Idea: Parsing XML in the Applicative Style

July 24, 2011

Motivation

I’ve recently undertaken a project to implement a Haskell library for the MusicBrainz XML Web Service. MusicBrainz is an open-source alternative to the CDDB service. Their aim is to catalog a vast amount of data about musical artists, releases, labels, etc.

My first task in starting this project was to find out how to parse XML. I would greatly have preferred the service have a JSON option so that I could use Aeson, but alas, XML was the only option.

After looking at HXT and others, I was drawn to the simple API of xml-enumerator by the prolific Michael Snoyman.

Having some experience with Aeson, I know that I would tend to parse data in the applicative style by creating an instance of FromJSON like so:

data User = User { userId           :: Id,
                   userName         :: T.Text,
                   userEmailAddress :: T.Text }
            deriving (Eq, Ord, Read, Show, Typeable)

instance FromJSON User where
  parseJSON (Object v) = User <$> v .: "id"
                              <*> v .: "name"
                              <*> v .: "email_address"
  parseJSON _          = mzero

The advantage to this style is that it is very compact and reads (to me at least) like a declaration of format rather than a procedure to parse, which makes it much easier to grok and maintain. I found that there was nothing built in to xml-enumerator that would do this so I set out to define my XML parsing code in this style, regardless of how long it took (I’m still a very slow Haskeller at this point).

Ingredients Needed from the xml-enumerator API

Coming from a Ruby background, I’m used to parsing XML with Nokogiri. In that library, the basic element you work with most is a Node. It represents a particular XML node within the document from which you can traverse up and down the document tree. In xml-enumerator, the best analog I found was Text.XML.Enumerator.Cursor. This module leverages the concepts of Axes and Cursors to move around the XML document. A cursor is just a type synonym:

type Axis = Cursor -> [Cursor]

The Cursor module also provides a lot of helpful infix operators with fairly logical symbols, such as &|, &/, &//, $|, $/, and $//. The & represents combining axes whereas the $ represents applying axes to cursors. The |, / and // operates on the cursor itself, children, and descendants of the result of the cursor/results respectively.

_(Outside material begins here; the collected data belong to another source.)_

Computed values

compound; symmetry; system; functional; remark; result; expt.
RhIn2(111); Fm-3m; slab thickness = 14.5 Å; LDA; -; WF 4.34 eV; -
Ni5Ga6; Immm; (001) surface, 11.9 Å film; r²SCAN; -; DOS within ~0.2 eV of EF 0.431 states/eV per atom; -
In2AlAs3; C2; (100) surface, 12.6 Å film; PBEsol; -; conduction band minimum below the vacuum level 4.15 eV; -
Nb2Pd9Zn; P4/mmm; neutral point defect Vac_Nb, 24-site supercell, all Δμ = 0 relative to the elemental phases; HSE06; doubtful: it includes the strain energy of another functional's geometry; formation energy E_f 2.91 eV; -
HoTl3; Pm-3m; (111) surface, 5.4 Å film; PBEsol; -; largest atomic spin magnetic moment 3.382 μB; -
AgAuPdSn; F-43m; (110) surface, 18.4 Å film; BEEF-vdW; -; WF 4.69 eV; -
ZrMnGe2; P4/nmm; -; HISS; -; calculated bandgap energy 0.00 eV; -
ordered HgGe0.5Si0.5P2; I-4; point defect Te_P, 1 in every 20 substituted; HSE06; doubtful: the k-mesh, or the interpolation on it, may be too coarse; calculated largest spacing between adjacent energy levels near the Fermi level 1.228 eV; -
NaLi2TeF; P4/mmm; -; PET-MAD-S 1.6 (machine-learned potential); -; "Voigt–Reuss–Hill shear modulus 30.53 GPa; VRH Young's modulus 72.87 GPa; mixing energy relative to Na3TeF and Li3TeF in the Pm-3m structure 39.30 meV per atom; Poisson's ratio from the Hill-averaged bulk and shear moduli 0.194; longitudinal wave velocity of the polycrystalline aggregate 4.703 km/s; shear sound speed (polycrystalline) 2.899 km/s"; -
CoCrP2(010); P21/m; slab thickness = 10.7 Å; PBEsol; -; "average nearest-neighbor distance 2.207 Å; geometric slab thickness excluding atomic radii 9.329 Å; minimum distance between any two atoms 2.086 Å"; -
Ba3Ru2NiO9; P-3m1; -; LDA; not the ground state; "DOS within ~0.4 eV of EF 1.000 states/eV per atom; largest atomic spin magnetic moment 0.001 μB"; -
Y2MnNiO6; C2/m; -; PBEsol; -; largest atomic spin magnetic moment 2.647 μB; Y2MnNiO6 (P21/c): ordered moment 3.12 μB (for Mn, 10 K, neutron powder diffraction)
CuAg2O; C2/m; -; vdW-DF-cx; doubtful: it includes the strain energy of another functional's geometry; mixing energy relative to Ag3O and Cu3O in the P-31m structure 13.85 meV per atom; -
Co4Ni; I4/m; -; PBEsol; -; net spin moment 1.41 μB per atom; -
Mn3FeCo4; Pmm2; -; PBEsol; -; compression modulus 256 GPa; -
TiCoNi2Al2; -; (010) film, about 12 Å thick (on the ordered crystal's own axes); r²SCAN; -; WF 4.89 eV; -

Ir2Cu2Zn5 [P-1, #2] by r²SCAN => bare conduction-electron plasma energy Ep 4.90 eV, lowest principal unscreened plasma frequency 3.60 eV, lowest plasmon frequency 16.11 eV, Q_LSP (−ε′/ε″) at 633 nm 0.03, fraction of incident sunlight absorbed by an opaque specimen 40 %, visible light transmission (VLT) through a 10 nm film 21 %
Ca3Ag2Au2 [Cmmm, #65] by r²SCAN => bare conduction-electron plasma energy Ep 4.87 eV, lowest principal unscreened plasma frequency 4.57 eV, lowest plasmon frequency 8.99 eV, Q_LSP (−ε′/ε″) at 633 nm 1.1, fraction of incident sunlight absorbed by an opaque specimen 32 %, visible light transmission (VLT) through a 10 nm film 48 %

DFT results

At the r2SCAN+rVV10 level, an F atom (bonded to 3 Ru of the surface; one of 2 alike) of reacted XeF2 (split into Xe (on Ru) and 2 × F (on Ru)) on adsorbate-free Ru(0001) (coverage 0.99 per nm²) (remark: other products may be lower) shows a shortest bond length F-Ru (to the surface) of 2.24 Å, a longest bond length F-Ru (to the surface) of 2.28 Å and a height above the adsorbate-free surface's top heavy atom of 1.6 Å.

I also lifted some exception handling code from another library that uses xml-enumerator:

import qualified Text.XML.Enumerator.Cursor as Cu
forceEx :: F.Failure XmlException m => String -> [a] -> m a
forceEx = Cu.force . XmlException

This takes the result of an axis in our case and raises an exception if it is empty or returns the first result if it is not.

Writing Infix Operators of My Own

In order to a achieve the most basic XML document traversal abitlies, I created a suite of infix operators with the convention that the left side would take a cursor on which to operate and the right side would take Text referring to tag or attribute names.

The first set of operators are used for extracting attributes from the given node:

(!<@>) :: F.Failure XmlException m => Cu.Cursor -> T.Text -> m T.Text
el !<@> n = forceEx ("missing " ++ T.unpack n) $ el $| laxAttribute n

(?<@>) :: Cu.Cursor -> T.Text -> Maybe T.Text
el ?<@> n =  listToMaybe $ el $| laxAttribute n

laxAttribute extracts the attribute from a cursor, ignoring case, which is almost always what you want. ! as a prefix indicates that you expect the attribute to be there and that an exception should be raised otherwise. ? is less strict and just returns a Maybe.

Inside of the angle brackets of the operator, I have several symbols:

<@>
Retrieves the attribute from the element
<.>

Retrieves a cursor pointing to the specified child element. Example:

el !<.> "some-child-tag"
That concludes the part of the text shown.